Using a ScienceBase (sciencebase.gov) data release page as an example, a minor revision could involve correcting a misspelled word in the title or in the abstract. In another example, the author may revise one of the contacts listed on the landing page. In other words, the data are not changed in a minor revision.
Action: No new version number required.
Substantial revisions are corrections to the data or metadata that are large enough to affect outcomes of future data use. Such errors typically involve missing or incorrect data values, but could also be missing or unclear annotations in table headings or in metadata records. Substantial revisions might also improve the usability or interpretation of the product content such as a modification in a polygon shapefile, slightly shifting a line so that a western boundary is consistent with another polygon shapefile that was recently released.

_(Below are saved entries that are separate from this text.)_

At the HSE06 level, a neutral gold antisite on the bismuth site (AuBi) in intermetallic Au2Ag2SnBi (I4mm, tetragonal) (pure-element reservoirs, 30-atom supercell) (remark: doubtful: it includes the strain energy of another functional's geometry) shows a formation energy of 0.27 eV.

DFT results

Formula, Space group, Theory, Remark, Result
MnLaSi2(150), Cmcm, r2SCAN meta-GGA, "on (150), nearest to Mn", r2SCAN activation energy for H2 dissociation from the gas phase 0.213 eV; r²SCAN co-adsorption energy of adjacent H2 fragments 0.09 eV; r2SCAN saddle-point energy for H2 dissociation 0.21 eV
Pd5Mg2Sb(201), Pbam, "the study of a molecule's splitting in DFT (r²SCAN, on a path from the gas that only a learned potential relaxed)", on (201), r2SCAN activation energy for H2 dissociation from the gas phase 0 eV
First-principles data

TaMo<sub>5</sub>Ir<sub>6</sub> [Pmm2] by vdW-DF2 (remark: doubtful: it includes the strain energy of another functional's geometry) => energy of mixing from MoIr and TaIr in the Pmma structure -7.814 meV/atom
Ta<sub>2</sub>MoIr<sub>3</sub> [Pmc2<sub>1</sub>] by MS1 (remark: doubtful: it includes the strain energy of another functional's geometry) => energy of mixing from MoIr and TaIr in the Pmma structure -24.12 meV/atom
DFT results

According to PET-MAD-S 1.6 (machine-learned potential), intermetallic WCu (space group P4/nmm, tetragonal) ((100) in-plane biaxial strain of -0.8%) has an energy difference ΔE with respect to the unstrained lattice of 1.688 meV/atom and an average of the two in-plane principal stresses (tension taken as positive) of -2.396 GPa.
At the r²SCAN level, AlPO4 (aluminum phosphate) (space group I-4, tetragonal) ((001) in-plane biaxial strain of +2%) shows a relative change in the (001) interplanar spacing of -0.844 %.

Calculated properties

At the r2SCAN meta-GGA level, N on O's site in amorphous In-Ga-Zn oxide (In:Ga:Zn = 1:4:1) (at an O site originally bonded to Ga at 1.81 Å, Ga at 1.87 Å, Zn at 1.94 Å, Fermi level at the conduction band minimum, against ½N2 and ½O2) (remark: a learned potential made the glass; not checked against measurements, and a related check on crystals missed; one site in one model) shows a formation energy in charge state +1 of 5.80 eV and a formation energy in charge state -1 of 3.88 eV.

According to r2SCAN+rVV10, a (110) SrTiO3/SrZrO3 perovskite SL (1/1 periodicity in cation planes, mechanically free, P21 space group, pseudocubic axes chosen so that a ≤ b) (remark: not checked against measurements; the cell is polar, so this may be a frozen ferroelectric's response; omits the quantum motion that keeps real SrTiO3 non-polar) has an ionic polarisation (point-charge model, formal valences) of 15.7 μC cm⁻².

At the ωB97X-D3(BJ) level, the transition state of the gas-phase oxygen transfer Ru(PhEt) + N2O → RuO(PhEt) + N2 (triplet path, step 2 of 2; PhEt: ethylbenzene) shows a N–O distance (bond broken in the reaction) of 1.55 angstrom, a Mayer bond order of the reaction's scissile N–O bond of 0.76, a Ru–O distance (bond formed in the reaction) of 1.98 angstrom and a Mayer bond order of the Ru–O bond formed in the reaction of 0.65.

According to HSE06 hybrid DFT, an O vacancy occupied by a single H atom in amorphous In-Ga-Zn-O (In:Ga:Zn = 2:3:1) (mean over 3 sites with 1 In + 2 Ga + 1 Zn around the site) (remark: a learned potential made the glass; not checked against measurements; the RPA puts such levels lower in energy; some of its traps are shallow in r2SCAN, and may ionise in a larger cell) has a (+/-) transition level below the conduction band of -0.76 eV and a (+1/-1) charge transition level below the conduction band minimum, after any downhill hop in each charge state of -0.79 eV.

According to HSE06 ΔSCF on r2SCAN+rVV10 geometries, a surface O atom (bonded to Si, and to Si of the adsorbate; 0.1 Å above the adsorbate-free surface's top heavy atom) beside the adsorbed product of the step O-H* + Si2Cl6 → O-Si(SiCl3)Cl2* + HCl (SiCl3 = trichlorosilyl) on α-cristobalite SiO2(101) surface with 4.9 single silanol groups per nm² (adsorbate coverage of 0.61 per nm²) (remark: its lab check passed, but had no case like this; the product may have lower forms) has an O 1s BE (vs. E_vac of the adsorbate-free surface, one-point calibration to experiment) of 538.20 eV and an O 1s chemical shift referenced to the substrate's own O 1s line of 0.25 eV.

At the r2SCAN+rVV10//rev-vdW-DF2 level, the reaction SiI2OH* → SiIOH* + I* on Ru/Si-terminated CsCl-type RuSi(110) (remark: not checked against measurements) shows a ΔrE for separately adsorbed species of 0.06 eV.

According to rev-vdW-DF2//r2SCAN+rVV10, SiH2Cl2 on the fluorinated rutile TiO2(110) surface carrying 5.2 terminal and 5.2 bridging F atoms per nm² (molecular adsorption, coverage 0.87 nm⁻²) (remark: not checked against measurements; depends on the slab's thickness; the surface is metastable, as it has a lower form; at best metastable, as a reacted form is lower in r2SCAN+rVV10) has an electronic adsorption energy ΔE_ads, exothermic negative of -0.28 eV.

At the r2SCAN + a Boltzmann size-effect model level, D022-TiGa3 (I4/mmm, No. 139) ((100) single crystal, transport along [010], fully diffuse surface scattering (p = 0)) (remark: not checked against measurements; its bulk resistivity comes from a calculation that missed its lab check) shows a resistivity of a 5 nm wide square wire at 295 K of 45.0 μΩ-cm, a resistivity of a 10 nm wide square wire at 295 K of 27.9 μΩ-cm and a resistivity of a 20 nm wide square wire at 295 K of 19.2 μΩ-cm.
Simulation summary

* Pt(111) with adsorbed O3 and no other surface species or termination layer, coverage 0.94 per nm², intact: vdW-DF2 (remark: at best metastable, as a reacted form is lower in r2SCAN+rVV10) shortest bond length between an O atom of the adsorbate and an Pt atom of the surface 2.06 Å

An example of a substantial revision would be correcting a geospatial file in which a small number of negative longitudes were entered as positive numbers. The revision would change the incorrect longitude values to negative numbers. In a substantial revision, some of the data are changed.
Action: Create a new minor component number (for example, version 1.0 is changed to version 1.1).
Major revisions include changes in the data structure and updates that add or modify substantial amounts of data. Also included are large corrections to data, for example, correcting a data file in which many data values are consistently incorrect as a result of improper processing.
An example of a major revision is a new release of a bathymetry grid after an error was detected in the processing step that applied tide corrections. In a major revision, the data are significantly and substantially changed.
Action: Create a new major component number (for example, version 1.0 is changed to version 2.0).